▶ _WHAT YOU ARE ASKED TO DO_: Restate word for word the lines of the material below, from the line with "trigonal Be2 Mg1" to the line with "trigonal ordered Ga0.5Al0.5GeTe", both lines included, and no others.

-------------------------

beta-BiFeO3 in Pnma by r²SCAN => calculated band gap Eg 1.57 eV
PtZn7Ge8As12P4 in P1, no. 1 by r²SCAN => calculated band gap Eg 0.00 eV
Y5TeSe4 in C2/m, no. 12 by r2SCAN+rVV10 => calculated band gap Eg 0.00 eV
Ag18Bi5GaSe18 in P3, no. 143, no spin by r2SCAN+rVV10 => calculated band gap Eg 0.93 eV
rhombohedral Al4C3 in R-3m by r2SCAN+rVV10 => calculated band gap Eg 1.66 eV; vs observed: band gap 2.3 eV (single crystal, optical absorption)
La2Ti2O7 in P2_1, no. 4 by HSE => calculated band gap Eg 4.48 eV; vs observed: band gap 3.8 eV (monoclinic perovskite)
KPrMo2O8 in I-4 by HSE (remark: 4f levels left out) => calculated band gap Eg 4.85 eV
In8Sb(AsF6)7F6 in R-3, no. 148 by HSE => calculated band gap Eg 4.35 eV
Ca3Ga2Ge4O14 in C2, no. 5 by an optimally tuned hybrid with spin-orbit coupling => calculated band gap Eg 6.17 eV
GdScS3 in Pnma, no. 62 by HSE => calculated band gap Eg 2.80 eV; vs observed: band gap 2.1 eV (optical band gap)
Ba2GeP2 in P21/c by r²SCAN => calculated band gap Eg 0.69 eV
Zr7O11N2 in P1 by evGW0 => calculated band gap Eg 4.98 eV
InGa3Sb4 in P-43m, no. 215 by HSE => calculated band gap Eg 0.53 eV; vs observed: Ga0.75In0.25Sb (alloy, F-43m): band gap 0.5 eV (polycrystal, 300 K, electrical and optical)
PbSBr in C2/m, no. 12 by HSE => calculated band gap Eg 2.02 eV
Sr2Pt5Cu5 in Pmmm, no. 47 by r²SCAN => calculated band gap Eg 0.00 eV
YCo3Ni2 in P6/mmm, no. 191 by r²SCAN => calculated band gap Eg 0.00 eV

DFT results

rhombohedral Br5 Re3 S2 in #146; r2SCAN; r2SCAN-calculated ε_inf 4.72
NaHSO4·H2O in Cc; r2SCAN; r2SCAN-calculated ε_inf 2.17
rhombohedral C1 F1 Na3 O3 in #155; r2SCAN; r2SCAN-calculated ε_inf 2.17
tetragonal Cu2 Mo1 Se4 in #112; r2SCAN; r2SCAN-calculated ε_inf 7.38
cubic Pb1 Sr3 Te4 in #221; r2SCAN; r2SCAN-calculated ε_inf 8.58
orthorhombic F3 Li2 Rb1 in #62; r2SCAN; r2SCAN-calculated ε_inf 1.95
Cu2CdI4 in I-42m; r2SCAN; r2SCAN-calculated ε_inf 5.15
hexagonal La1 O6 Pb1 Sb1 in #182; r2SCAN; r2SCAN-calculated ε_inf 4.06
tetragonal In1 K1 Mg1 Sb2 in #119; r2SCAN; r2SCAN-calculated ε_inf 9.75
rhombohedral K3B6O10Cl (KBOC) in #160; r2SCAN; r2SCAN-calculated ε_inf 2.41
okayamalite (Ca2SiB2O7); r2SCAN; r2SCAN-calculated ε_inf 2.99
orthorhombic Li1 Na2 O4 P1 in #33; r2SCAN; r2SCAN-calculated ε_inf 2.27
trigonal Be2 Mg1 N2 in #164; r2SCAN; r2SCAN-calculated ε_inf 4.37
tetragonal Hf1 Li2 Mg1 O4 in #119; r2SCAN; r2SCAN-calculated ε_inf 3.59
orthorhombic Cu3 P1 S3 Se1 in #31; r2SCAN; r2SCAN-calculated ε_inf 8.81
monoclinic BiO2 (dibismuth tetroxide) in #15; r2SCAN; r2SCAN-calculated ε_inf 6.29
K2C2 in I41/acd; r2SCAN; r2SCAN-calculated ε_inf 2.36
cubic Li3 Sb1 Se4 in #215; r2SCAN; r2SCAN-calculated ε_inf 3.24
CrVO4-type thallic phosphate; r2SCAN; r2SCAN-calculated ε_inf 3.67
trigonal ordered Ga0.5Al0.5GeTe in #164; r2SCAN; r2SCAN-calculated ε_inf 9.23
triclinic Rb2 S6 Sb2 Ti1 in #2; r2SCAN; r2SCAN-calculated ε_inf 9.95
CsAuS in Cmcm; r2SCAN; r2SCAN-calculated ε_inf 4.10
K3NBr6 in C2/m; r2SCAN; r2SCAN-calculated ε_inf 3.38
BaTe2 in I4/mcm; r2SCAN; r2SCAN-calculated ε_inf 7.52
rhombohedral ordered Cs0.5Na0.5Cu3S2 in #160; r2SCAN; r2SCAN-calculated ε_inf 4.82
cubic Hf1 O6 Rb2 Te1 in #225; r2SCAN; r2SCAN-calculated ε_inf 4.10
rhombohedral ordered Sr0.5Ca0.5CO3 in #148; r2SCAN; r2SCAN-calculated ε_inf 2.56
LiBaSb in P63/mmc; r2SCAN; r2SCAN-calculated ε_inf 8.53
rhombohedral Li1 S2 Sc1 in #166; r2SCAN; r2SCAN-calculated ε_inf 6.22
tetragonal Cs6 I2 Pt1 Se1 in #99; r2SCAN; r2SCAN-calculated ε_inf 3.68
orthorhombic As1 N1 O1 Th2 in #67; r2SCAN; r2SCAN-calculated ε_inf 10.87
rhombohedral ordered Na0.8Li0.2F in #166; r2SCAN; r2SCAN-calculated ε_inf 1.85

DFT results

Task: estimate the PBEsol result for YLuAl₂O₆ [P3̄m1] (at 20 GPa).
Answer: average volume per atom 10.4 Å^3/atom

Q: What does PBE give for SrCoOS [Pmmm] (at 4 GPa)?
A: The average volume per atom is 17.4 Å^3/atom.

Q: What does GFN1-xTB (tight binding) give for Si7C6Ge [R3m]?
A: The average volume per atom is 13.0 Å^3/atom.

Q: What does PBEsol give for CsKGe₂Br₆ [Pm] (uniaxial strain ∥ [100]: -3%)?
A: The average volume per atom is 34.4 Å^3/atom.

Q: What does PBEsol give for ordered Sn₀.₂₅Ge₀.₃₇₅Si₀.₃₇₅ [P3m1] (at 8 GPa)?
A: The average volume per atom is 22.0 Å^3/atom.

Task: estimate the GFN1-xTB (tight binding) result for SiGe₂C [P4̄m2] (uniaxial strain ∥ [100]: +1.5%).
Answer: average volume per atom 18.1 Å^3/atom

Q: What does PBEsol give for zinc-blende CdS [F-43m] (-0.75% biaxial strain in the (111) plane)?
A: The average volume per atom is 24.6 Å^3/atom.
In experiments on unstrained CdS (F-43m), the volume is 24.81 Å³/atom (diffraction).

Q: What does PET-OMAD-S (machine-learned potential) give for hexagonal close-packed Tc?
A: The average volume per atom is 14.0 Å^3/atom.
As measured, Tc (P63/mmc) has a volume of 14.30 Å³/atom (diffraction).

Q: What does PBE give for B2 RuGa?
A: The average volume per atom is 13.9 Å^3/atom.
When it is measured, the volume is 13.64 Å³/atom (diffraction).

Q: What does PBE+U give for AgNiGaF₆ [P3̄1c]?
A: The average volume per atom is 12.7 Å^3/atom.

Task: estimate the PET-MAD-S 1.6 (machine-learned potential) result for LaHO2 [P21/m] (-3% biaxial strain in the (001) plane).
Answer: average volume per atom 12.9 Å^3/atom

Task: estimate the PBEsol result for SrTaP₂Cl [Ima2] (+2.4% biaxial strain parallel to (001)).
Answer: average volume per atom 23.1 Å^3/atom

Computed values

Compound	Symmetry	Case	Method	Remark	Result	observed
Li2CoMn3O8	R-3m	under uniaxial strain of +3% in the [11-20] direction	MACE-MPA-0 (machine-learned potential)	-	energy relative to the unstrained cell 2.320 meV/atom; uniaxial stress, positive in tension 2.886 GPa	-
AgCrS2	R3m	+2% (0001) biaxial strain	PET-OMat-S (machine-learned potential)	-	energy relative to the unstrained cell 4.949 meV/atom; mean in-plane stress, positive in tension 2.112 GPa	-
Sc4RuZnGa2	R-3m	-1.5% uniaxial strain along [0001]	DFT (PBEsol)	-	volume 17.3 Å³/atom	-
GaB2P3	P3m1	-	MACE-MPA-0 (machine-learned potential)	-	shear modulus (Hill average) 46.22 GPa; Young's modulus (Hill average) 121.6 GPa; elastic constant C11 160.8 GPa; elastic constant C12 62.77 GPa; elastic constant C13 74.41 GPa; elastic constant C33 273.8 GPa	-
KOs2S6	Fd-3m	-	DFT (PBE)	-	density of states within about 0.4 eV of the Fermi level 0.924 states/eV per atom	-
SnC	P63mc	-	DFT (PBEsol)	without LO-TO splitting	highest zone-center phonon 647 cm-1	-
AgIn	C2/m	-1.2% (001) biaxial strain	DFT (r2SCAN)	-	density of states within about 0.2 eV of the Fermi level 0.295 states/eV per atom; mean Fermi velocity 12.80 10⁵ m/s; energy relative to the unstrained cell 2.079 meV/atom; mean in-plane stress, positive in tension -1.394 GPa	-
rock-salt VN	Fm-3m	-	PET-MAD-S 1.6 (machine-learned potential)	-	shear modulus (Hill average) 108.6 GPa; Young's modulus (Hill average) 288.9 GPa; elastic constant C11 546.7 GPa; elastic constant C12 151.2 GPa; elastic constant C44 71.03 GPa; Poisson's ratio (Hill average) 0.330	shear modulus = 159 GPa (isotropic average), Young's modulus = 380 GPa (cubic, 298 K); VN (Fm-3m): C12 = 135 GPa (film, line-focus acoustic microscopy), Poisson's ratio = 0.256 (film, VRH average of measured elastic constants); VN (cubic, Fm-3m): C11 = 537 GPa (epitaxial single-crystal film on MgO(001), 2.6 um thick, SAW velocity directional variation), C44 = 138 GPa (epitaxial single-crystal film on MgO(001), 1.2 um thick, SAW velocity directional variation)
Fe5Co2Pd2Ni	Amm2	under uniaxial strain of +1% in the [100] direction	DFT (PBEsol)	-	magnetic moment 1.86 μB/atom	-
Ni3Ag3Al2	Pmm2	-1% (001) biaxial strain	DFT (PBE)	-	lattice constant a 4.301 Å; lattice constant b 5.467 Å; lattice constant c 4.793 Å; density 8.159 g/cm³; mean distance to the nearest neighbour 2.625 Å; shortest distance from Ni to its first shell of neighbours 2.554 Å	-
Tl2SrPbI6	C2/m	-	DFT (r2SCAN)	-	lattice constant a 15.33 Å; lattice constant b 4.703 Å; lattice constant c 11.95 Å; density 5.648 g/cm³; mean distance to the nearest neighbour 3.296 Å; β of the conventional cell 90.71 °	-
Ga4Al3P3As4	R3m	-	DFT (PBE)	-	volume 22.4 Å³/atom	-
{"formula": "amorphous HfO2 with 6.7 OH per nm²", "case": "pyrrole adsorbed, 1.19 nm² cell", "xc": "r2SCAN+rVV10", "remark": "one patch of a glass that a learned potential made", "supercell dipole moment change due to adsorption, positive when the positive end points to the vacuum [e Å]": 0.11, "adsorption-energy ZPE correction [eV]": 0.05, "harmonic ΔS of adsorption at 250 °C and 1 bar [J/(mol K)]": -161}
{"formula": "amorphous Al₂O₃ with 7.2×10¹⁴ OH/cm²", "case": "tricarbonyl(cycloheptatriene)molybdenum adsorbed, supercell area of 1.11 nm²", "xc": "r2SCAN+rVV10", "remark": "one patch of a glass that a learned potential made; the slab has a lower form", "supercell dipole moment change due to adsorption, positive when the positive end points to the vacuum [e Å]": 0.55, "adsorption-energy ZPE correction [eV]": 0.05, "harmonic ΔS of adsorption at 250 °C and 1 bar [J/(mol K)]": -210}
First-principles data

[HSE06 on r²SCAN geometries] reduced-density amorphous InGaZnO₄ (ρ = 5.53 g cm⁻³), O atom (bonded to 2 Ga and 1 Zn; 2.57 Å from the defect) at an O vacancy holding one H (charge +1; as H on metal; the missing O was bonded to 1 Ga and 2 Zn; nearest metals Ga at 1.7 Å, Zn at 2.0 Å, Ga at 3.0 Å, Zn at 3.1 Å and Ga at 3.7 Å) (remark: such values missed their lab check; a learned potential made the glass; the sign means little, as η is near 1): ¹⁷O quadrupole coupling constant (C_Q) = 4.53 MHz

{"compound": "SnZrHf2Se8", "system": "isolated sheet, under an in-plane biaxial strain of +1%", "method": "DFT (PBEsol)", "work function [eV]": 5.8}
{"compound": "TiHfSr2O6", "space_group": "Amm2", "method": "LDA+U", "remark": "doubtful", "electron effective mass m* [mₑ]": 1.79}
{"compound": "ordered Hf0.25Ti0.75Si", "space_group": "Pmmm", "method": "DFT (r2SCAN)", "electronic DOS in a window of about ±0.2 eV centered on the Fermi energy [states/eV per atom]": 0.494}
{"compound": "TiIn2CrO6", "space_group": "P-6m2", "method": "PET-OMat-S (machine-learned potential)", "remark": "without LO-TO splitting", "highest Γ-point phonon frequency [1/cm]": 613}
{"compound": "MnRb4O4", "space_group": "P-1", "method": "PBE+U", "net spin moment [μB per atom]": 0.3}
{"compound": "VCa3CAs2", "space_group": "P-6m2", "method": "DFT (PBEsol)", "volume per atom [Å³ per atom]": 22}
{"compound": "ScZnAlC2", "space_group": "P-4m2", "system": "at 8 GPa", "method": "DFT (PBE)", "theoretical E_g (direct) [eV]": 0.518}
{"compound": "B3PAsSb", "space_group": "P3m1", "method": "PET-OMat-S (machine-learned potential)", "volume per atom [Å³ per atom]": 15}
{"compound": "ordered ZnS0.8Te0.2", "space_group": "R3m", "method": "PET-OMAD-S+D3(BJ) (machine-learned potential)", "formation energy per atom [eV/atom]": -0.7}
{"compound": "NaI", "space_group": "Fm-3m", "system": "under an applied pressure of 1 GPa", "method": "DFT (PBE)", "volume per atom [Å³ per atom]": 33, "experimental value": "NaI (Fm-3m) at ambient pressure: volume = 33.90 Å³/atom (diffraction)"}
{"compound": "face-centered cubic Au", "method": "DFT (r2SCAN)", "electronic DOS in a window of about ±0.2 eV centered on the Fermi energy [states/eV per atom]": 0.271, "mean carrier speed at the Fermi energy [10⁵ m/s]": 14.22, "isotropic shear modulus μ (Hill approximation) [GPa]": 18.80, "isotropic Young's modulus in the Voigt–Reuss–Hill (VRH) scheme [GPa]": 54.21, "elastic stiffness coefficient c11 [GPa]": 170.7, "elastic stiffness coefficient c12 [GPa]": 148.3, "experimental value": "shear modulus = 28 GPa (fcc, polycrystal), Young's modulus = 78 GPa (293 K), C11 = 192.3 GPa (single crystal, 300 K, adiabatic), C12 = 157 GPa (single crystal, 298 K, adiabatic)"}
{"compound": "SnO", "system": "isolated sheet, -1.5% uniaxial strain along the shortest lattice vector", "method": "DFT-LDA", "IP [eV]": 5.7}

-------------------------

▶ _TASK RESULT_:
trigonal Be2 Mg1 N2 in #164; r2SCAN; r2SCAN-calculated ε_inf 4.37
tetragonal Hf1 Li2 Mg1 O4 in #119; r2SCAN; r2SCAN-calculated ε_inf 3.59
orthorhombic Cu3 P1 S3 Se1 in #31; r2SCAN; r2SCAN-calculated ε_inf 8.81
monoclinic BiO2 (dibismuth tetroxide) in #15; r2SCAN; r2SCAN-calculated ε_inf 6.29
K2C2 in I41/acd; r2SCAN; r2SCAN-calculated ε_inf 2.36
cubic Li3 Sb1 Se4 in #215; r2SCAN; r2SCAN-calculated ε_inf 3.24
CrVO4-type thallic phosphate; r2SCAN; r2SCAN-calculated ε_inf 3.67
trigonal ordered Ga0.5Al0.5GeTe in #164; r2SCAN; r2SCAN-calculated ε_inf 9.23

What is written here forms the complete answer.